— WHAT YOU NEED TO DO —
Everything from the line containing "LiH [Fm-3m] by" through the line containing "rutile-type ZrO$_2$ by" should be repeated exactly, and nothing else from the data.

BEGIN DATA FOR THIS EXERCISE

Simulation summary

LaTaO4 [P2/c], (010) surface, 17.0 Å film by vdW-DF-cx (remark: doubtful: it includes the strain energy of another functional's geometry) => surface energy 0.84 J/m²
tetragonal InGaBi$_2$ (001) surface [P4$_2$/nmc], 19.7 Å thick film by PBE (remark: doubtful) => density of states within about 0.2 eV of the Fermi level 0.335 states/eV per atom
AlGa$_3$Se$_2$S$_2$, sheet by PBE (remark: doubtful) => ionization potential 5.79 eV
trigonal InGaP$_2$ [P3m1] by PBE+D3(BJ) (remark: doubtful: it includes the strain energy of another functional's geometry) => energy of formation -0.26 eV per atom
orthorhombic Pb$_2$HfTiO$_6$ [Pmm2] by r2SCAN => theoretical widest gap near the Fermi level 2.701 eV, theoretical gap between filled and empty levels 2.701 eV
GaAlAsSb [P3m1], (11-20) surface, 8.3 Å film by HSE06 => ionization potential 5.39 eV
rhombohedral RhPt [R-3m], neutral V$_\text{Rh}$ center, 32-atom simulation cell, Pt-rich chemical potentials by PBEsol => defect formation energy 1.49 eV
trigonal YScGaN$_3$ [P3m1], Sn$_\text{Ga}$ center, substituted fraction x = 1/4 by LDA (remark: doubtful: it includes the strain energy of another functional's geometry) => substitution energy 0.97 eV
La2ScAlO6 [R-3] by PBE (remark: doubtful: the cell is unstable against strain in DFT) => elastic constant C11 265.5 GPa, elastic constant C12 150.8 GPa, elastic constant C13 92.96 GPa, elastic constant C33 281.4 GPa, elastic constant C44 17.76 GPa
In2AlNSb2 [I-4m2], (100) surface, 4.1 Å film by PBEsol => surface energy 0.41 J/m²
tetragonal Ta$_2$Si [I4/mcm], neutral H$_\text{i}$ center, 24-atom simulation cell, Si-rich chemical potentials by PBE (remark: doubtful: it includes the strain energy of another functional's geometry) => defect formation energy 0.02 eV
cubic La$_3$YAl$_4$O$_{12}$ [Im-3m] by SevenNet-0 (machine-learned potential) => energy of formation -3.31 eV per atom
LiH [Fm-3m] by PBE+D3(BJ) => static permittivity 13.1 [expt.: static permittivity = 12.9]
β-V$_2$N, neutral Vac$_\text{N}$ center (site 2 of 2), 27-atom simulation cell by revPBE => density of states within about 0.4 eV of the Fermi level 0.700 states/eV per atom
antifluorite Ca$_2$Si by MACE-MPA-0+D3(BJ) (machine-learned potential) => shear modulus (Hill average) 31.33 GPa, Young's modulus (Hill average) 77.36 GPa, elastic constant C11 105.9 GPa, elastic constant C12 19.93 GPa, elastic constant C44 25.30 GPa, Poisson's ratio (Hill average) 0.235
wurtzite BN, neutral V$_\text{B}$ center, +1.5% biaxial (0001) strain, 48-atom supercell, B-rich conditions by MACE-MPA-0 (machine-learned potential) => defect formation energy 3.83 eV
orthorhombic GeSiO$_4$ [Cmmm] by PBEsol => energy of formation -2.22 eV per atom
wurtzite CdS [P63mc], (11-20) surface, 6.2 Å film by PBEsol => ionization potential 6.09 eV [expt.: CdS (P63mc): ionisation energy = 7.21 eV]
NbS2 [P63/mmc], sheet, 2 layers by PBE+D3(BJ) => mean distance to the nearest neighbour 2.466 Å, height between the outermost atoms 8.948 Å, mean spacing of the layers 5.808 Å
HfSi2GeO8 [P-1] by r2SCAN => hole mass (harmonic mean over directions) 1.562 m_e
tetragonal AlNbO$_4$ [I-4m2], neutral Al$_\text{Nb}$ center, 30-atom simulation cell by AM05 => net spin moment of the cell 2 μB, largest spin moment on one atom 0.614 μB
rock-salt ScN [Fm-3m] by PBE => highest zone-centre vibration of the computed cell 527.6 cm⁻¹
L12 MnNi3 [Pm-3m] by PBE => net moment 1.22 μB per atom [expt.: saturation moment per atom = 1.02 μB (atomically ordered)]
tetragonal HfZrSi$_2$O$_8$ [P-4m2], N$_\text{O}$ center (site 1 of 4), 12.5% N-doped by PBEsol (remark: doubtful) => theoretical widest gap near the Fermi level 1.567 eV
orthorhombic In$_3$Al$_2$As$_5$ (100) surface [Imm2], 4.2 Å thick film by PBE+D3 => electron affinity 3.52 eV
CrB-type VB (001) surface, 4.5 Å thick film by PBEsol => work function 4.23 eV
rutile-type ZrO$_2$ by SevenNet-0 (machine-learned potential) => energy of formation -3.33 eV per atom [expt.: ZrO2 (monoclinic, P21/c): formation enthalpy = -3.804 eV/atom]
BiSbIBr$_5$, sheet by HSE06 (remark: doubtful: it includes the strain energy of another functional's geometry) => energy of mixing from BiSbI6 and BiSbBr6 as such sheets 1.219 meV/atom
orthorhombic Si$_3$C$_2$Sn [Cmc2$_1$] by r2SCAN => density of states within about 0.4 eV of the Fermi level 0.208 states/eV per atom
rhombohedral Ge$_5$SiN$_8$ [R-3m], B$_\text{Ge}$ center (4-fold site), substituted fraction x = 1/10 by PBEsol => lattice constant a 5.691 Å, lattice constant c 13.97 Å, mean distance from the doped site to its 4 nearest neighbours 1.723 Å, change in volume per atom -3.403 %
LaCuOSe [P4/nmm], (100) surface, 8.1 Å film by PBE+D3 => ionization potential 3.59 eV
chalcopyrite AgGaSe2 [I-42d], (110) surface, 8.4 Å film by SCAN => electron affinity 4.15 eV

END DATA FOR THIS EXERCISE

— OUTPUT BELOW —
LiH [Fm-3m] by PBE+D3(BJ) => static permittivity 13.1 [expt.: static permittivity = 12.9]
β-V$_2$N, neutral Vac$_\text{N}$ center (site 2 of 2), 27-atom simulation cell by revPBE => density of states within about 0.4 eV of the Fermi level 0.700 states/eV per atom
antifluorite Ca$_2$Si by MACE-MPA-0+D3(BJ) (machine-learned potential) => shear modulus (Hill average) 31.33 GPa, Young's modulus (Hill average) 77.36 GPa, elastic constant C11 105.9 GPa, elastic constant C12 19.93 GPa, elastic constant C44 25.30 GPa, Poisson's ratio (Hill average) 0.235
wurtzite BN, neutral V$_\text{B}$ center, +1.5% biaxial (0001) strain, 48-atom supercell, B-rich conditions by MACE-MPA-0 (machine-learned potential) => defect formation energy 3.83 eV
orthorhombic GeSiO$_4$ [Cmmm] by PBEsol => energy of formation -2.22 eV per atom
wurtzite CdS [P63mc], (11-20) surface, 6.2 Å film by PBEsol => ionization potential 6.09 eV [expt.: CdS (P63mc): ionisation energy = 7.21 eV]
NbS2 [P63/mmc], sheet, 2 layers by PBE+D3(BJ) => mean distance to the nearest neighbour 2.466 Å, height between the outermost atoms 8.948 Å, mean spacing of the layers 5.808 Å
HfSi2GeO8 [P-1] by r2SCAN => hole mass (harmonic mean over directions) 1.562 m_e
tetragonal AlNbO$_4$ [I-4m2], neutral Al$_\text{Nb}$ center, 30-atom simulation cell by AM05 => net spin moment of the cell 2 μB, largest spin moment on one atom 0.614 μB
rock-salt ScN [Fm-3m] by PBE => highest zone-centre vibration of the computed cell 527.6 cm⁻¹
L12 MnNi3 [Pm-3m] by PBE => net moment 1.22 μB per atom [expt.: saturation moment per atom = 1.02 μB (atomically ordered)]
tetragonal HfZrSi$_2$O$_8$ [P-4m2], N$_\text{O}$ center (site 1 of 4), 12.5% N-doped by PBEsol (remark: doubtful) => theoretical widest gap near the Fermi level 1.567 eV
orthorhombic In$_3$Al$_2$As$_5$ (100) surface [Imm2], 4.2 Å thick film by PBE+D3 => electron affinity 3.52 eV
CrB-type VB (001) surface, 4.5 Å thick film by PBEsol => work function 4.23 eV
rutile-type ZrO$_2$ by SevenNet-0 (machine-learned potential) => energy of formation -3.33 eV per atom [expt.: ZrO2 (monoclinic, P21/c): formation enthalpy = -3.804 eV/atom]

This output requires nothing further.